And that’s exactly what happened. Inter and intra-confraternity fights eventually became so violent that the Pyrates were forced, at least publicly, to close their university branches; and the dictator IBB and subsequent Nigerian rulers found university confraternity members a handy army in brutally suppressing both militant and peaceful activism by students and university teachers on university campuses. By the middle and late 1990s, most of the confraternities had evolved into criminal gangs (generally called secret cults by Nigerians) involved in organised crime in Nigeria and abroad.
An intriguing fact that seems to have been little thought about or researched is that other British, French, and Portuguese colonies in Africa did not have this phenomenon of university confraternities that evolved into criminal gangs. The AI tool, Grok, gave this reason for this interesting fact-“Other African universities lacked the same combination of historical catalysts, intellectual leadership, and permissive environments to foster similar groups. Additionally, stricter institutional controls, differing cultural contexts, and alternative forms of student activism in countries like Ghana, Kenya, or South Africa prevented the development of confraternity-like organisations.”
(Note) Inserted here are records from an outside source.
Relaxed structures: Cd5HgS2Se4

Biaxial strain was applied to Cd5HgS2Se4 in the (0001) plane. Positive strain is tensile. Indices refer to the conventional cell of the ordered crystal (P3m1). The atoms and the rest of the lattice relaxed, so that the only stress is the imposed one.

Cd5HgS2Se4 (P3m1), +0.8% biaxial strain in the (0001) plane, relaxed in PBE (Quantum ESPRESSO):
{"group": "P3m1", "cell": {"a": 4.367, "c": 21.075}, "sites": [["Cd", "1a", 0, 0, 0.0033], ["Cd", "1a", 0, 0, 0.331], ["Cd", "1c", "2/3", "1/3", 0.1603], ["Cd", "1c", "2/3", "1/3", 0.5019], ["Cd", "1c", "2/3", "1/3", 0.8327], ["Hg", "1a", 0, 0, 0.6735], ["S", "1c", "2/3", "1/3", 0.038], ["S", "1c", "2/3", "1/3", 0.7102], ["Se", "1a", 0, 0, 0.2034], ["Se", "1a", 0, 0, 0.5445], ["Se", "1a", 0, 0, 0.8754], ["Se", "1c", "2/3", "1/3", 0.374]]}

Cd5HgS2Se4 (P3m1), +1.6% biaxial strain in the (0001) plane, relaxed in PBE (Quantum ESPRESSO):
{"group": "P3m1", "cell": {"a": 4.402, "c": 20.936}, "sites": [["Cd", "1a", 0, 0, 0.0037], ["Cd", "1a", 0, 0, 0.3315], ["Cd", "1c", "2/3", "1/3", 0.1607], ["Cd", "1c", "2/3", "1/3", 0.5023], ["Cd", "1c", "2/3", "1/3", 0.8333], ["Hg", "1a", 0, 0, 0.6741], ["S", "1c", "2/3", "1/3", 0.0376], ["S", "1c", "2/3", "1/3", 0.7098], ["Se", "1a", 0, 0, 0.2028], ["Se", "1a", 0, 0, 0.544], ["Se", "1a", 0, 0, 0.875], ["Se", "1c", "2/3", "1/3", 0.3735]]}

Cd5HgS2Se4 (P3m1), +2.4% biaxial strain in the (0001) plane, relaxed in PBE (Quantum ESPRESSO):
{"group": "P3m1", "cell": {"a": 4.437, "c": 20.798}, "sites": [["Cd", "1a", 0, 0, 0.0041], ["Cd", "1a", 0, 0, 0.332], ["Cd", "1c", "2/3", "1/3", 0.1613], ["Cd", "1c", "2/3", "1/3", 0.5028], ["Cd", "1c", "2/3", "1/3", 0.8338], ["Hg", "1a", 0, 0, 0.6745], ["S", "1c", "2/3", "1/3", 0.0372], ["S", "1c", "2/3", "1/3", 0.7094], ["Se", "1a", 0, 0, 0.2024], ["Se", "1a", 0, 0, 0.5434], ["Se", "1a", 0, 0, 0.8745], ["Se", "1c", "2/3", "1/3", 0.373]]}

Cd5HgS2Se4 (P3m1), +2.4% biaxial strain in the (0001) plane, other dimensions held, relaxed in PBE (Quantum ESPRESSO):
{"group": "P3m1", "cell": {"a": 4.437, "c": 21.217}, "sites": [["Cd", "1a", 0, 0, 0.0033], ["Cd", "1a", 0, 0, 0.3313], ["Cd", "1c", "2/3", "1/3", 0.1607], ["Cd", "1c", "2/3", "1/3", 0.5021], ["Cd", "1c", "2/3", "1/3", 0.8331], ["Hg", "1a", 0, 0, 0.6735], ["S", "1c", "2/3", "1/3", 0.0381], ["S", "1c", "2/3", "1/3", 0.7102], ["Se", "1a", 0, 0, 0.2031], ["Se", "1a", 0, 0, 0.544], ["Se", "1a", 0, 0, 0.8751], ["Se", "1c", "2/3", "1/3", 0.3737]]}
Relaxed structures: BaSbBr

Films of BaSbBr with (010) faces were cut to different thicknesses. Each has the bulk's composition, and bare surfaces. Indices refer to the conventional cell of the ordered crystal (Fdd2). The in-plane lattice was held at the bulk's, and all atoms relaxed.

The (010) surface of BaSbBr (Fdd2), 5.1 Å film, relaxed in PBEsol (VASP):
6
Lattice="5.1505 0 0 -2.5752 8.575 0 0 0 15.5621" pbc="T T F"
Sb -2.051 8.394 6.459
Br 0.735 4.436 6.607
Ba 3.247 2.176 6.811
Ba -0.615 6.463 8.751
Br 4.598 0.149 8.955
Sb 1.812 4.107 9.103

The (010) surface of BaSbBr (Fdd2), 7.7 Å film, relaxed in PBEsol (VASP):
9
Lattice="5.1505 0 0 -2.5752 8.575 0 0 0 18.1241" pbc="T T F"
Ba 2.806 2.103 6.583
Br 0.319 4.209 6.619
Sb -2.424 8.272 6.782
Br 4.507 0.975 9.062
Sb 1.931 4.17 9.062
Ba -0.644 6.417 9.062
Sb 1.136 8.272 11.342
Ba 1.057 2.103 11.541
Br 3.543 4.209 11.505

The (010) surface of BaSbBr (Fdd2), 10.2 Å film, relaxed in PBEsol (VASP):
12
Lattice="5.1505 0 0 -2.5752 8.575 0 0 0 20.6862" pbc="T T F"
Sb 2.618 8.098 6.658
Br 0.445 4.032 6.757
Ba 2.922 2.035 6.933
Ba -0.274 6.572 8.703
Br -0.132 0.71 9.104
Sb 2.147 4.278 9.346
Sb 0.859 8.565 11.341
Br -1.42 4.997 11.582
Ba 1.014 2.285 11.983
Ba 1.634 6.322 13.753
Br -0.842 8.32 13.929
Sb 3.906 3.811 14.028

The (010) surface of BaSbBr (Fdd2), 12.8 Å film, relaxed in PBEsol (VASP):
15
Lattice="5.1505 0 0 -2.5752 8.575 0 0 0 23.2483" pbc="T T F"
Br 0.275 4.185 6.623
Sb 2.664 8.192 6.633
Ba 2.775 2.047 6.701
Ba -0.781 6.466 9.024
Br 4.441 0.586 9.066
Sb 1.75 4.205 9.056
Ba 0.644 2.226 11.624
Br 3.219 4.528 11.624
Sb 0.644 8.341 11.624
Br 1.997 0.586 14.182
Sb -0.462 4.205 14.192
Ba 2.069 6.466 14.224
Ba 3.663 2.047 16.547
Br 1.013 4.185 16.626
Sb -1.377 8.192 16.615
Relaxed structures: Sn2HfTiO6

In Sn2HfTiO6, every Sn atom was replaced by Mg or Ge. Each began in the structure of Sn2HfTiO6, and the atoms and the lattice relaxed within its symmetry.

Sn2HfTiO6 (Fm-3m), unstable to distortion according to a learned potential, relaxed in TPSS (VASP):
{"group": "Fm-3m", "cell": {"a": 8.041}, "sites": [["Hf", "4a", 0, 0, 0], ["O", "24e", 0, 0, 0.2564], ["Sn", "8c", 0.25, 0.25, 0.25], ["Ti", "4b", 0, 0, 0.5]]}

Mg2HfTiO6 (Fm-3m), unstable to distortion according to a learned potential, relaxed in TPSS (VASP):
{"group": "Fm-3m", "cell": {"a": 7.889}, "sites": [["Hf", "4a", 0, 0, 0], ["Mg", "8c", 0.25, 0.25, 0.25], ["O", "24e", 0, 0, 0.2563], ["Ti", "4b", 0, 0, 0.5]]}

Ge2HfTiO6 (Fm-3m), unstable to distortion according to a learned potential, relaxed in TPSS (VASP):
{"group": "Fm-3m", "cell": {"a": 7.938}, "sites": [["Ge", "8c", 0.25, 0.25, 0.25], ["Hf", "4a", 0, 0, 0], ["O", "24e", 0, 0, 0.2565], ["Ti", "4b", 0, 0, 0.5]]}

Ge2HfTiO6 (Fm-3m), held on the lattice of Sn2HfTiO6, relaxed in r2SCAN (VASP):
{"group": "Fm-3m", "cell": {"a": 8.02}, "sites": [["Ge", "8c", 0.25, 0.25, 0.25], ["Hf", "4a", 0, 0, 0], ["O", "24e", 0, 0, 0.2563], ["Ti", "4b", 0, 0, 0.5]]}

Ge2HfTiO6 (Fm-3m), held on the lattice of Sn2HfTiO6, relaxed in LDA (VASP):
{"group": "Fm-3m", "cell": {"a": 7.93}, "sites": [["Ge", "8c", 0.25, 0.25, 0.25], ["Hf", "4a", 0, 0, 0], ["O", "24e", 0, 0, 0.2567], ["Ti", "4b", 0, 0, 0.5]]}

Ge2HfTiO6 (Fm-3m), held on the lattice of Sn2HfTiO6, relaxed in TPSS (VASP):
{"group": "Fm-3m", "cell": {"a": 8.041}, "sites": [["Ge", "8c", 0.25, 0.25, 0.25], ["Hf", "4a", 0, 0, 0], ["O", "24e", 0, 0, 0.2563], ["Ti", "4b", 0, 0, 0.5]]}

Whatever may be the reason for other African universities not developing confraternites like Nigeria, what is not in doubt is that Nigeria is the numerically largest and most unwieldly of all the European creations in black Africa and that must surely have had something to do with how Nigerians as a social group compared to other African countries.
The process of creating the contraption, Nigeria, may have economically, morally, psychologically, and intellectually impoverished Nigerians more than other colonies in Africa; with one of the key agents of intellectual impoverishment being of course the Nigerian education system, especially at the higher level. One significant fact that may support this line of reasoning is that Nigerians, whether educated in Nigeria or abroad, almost invariably turn out to be performative and virtue-signalling liberal artists like Chinua Achebe, Wole Soyinka, and J.P. Clark; intellectually light-weight political leaders like Nnamdi Azikiwe, Obafemi Awolowo, Tafawa Balewa, and Ahmadu Bello; and class-reductionist, doctrinaire leftists and liberals like Okwudiba Nnoli, Edwin Madunagu, and Stanley Macebuh. Edwin Madunagu, a full professor of Mathematics, is the perfect illustration of how shallow and removed from international standards, Nigerian intellectual culture is, even in the hard sciences. Professor Madunagu wrote a mathematically illiterate article defending Professor Chike Obi’s (no relation to the present author) proof of Fermat’s Last Theorem. Obi’s proof was wrong. The theorem was proved by Professor Andrew Wiles, formerly of Princeton University in the US.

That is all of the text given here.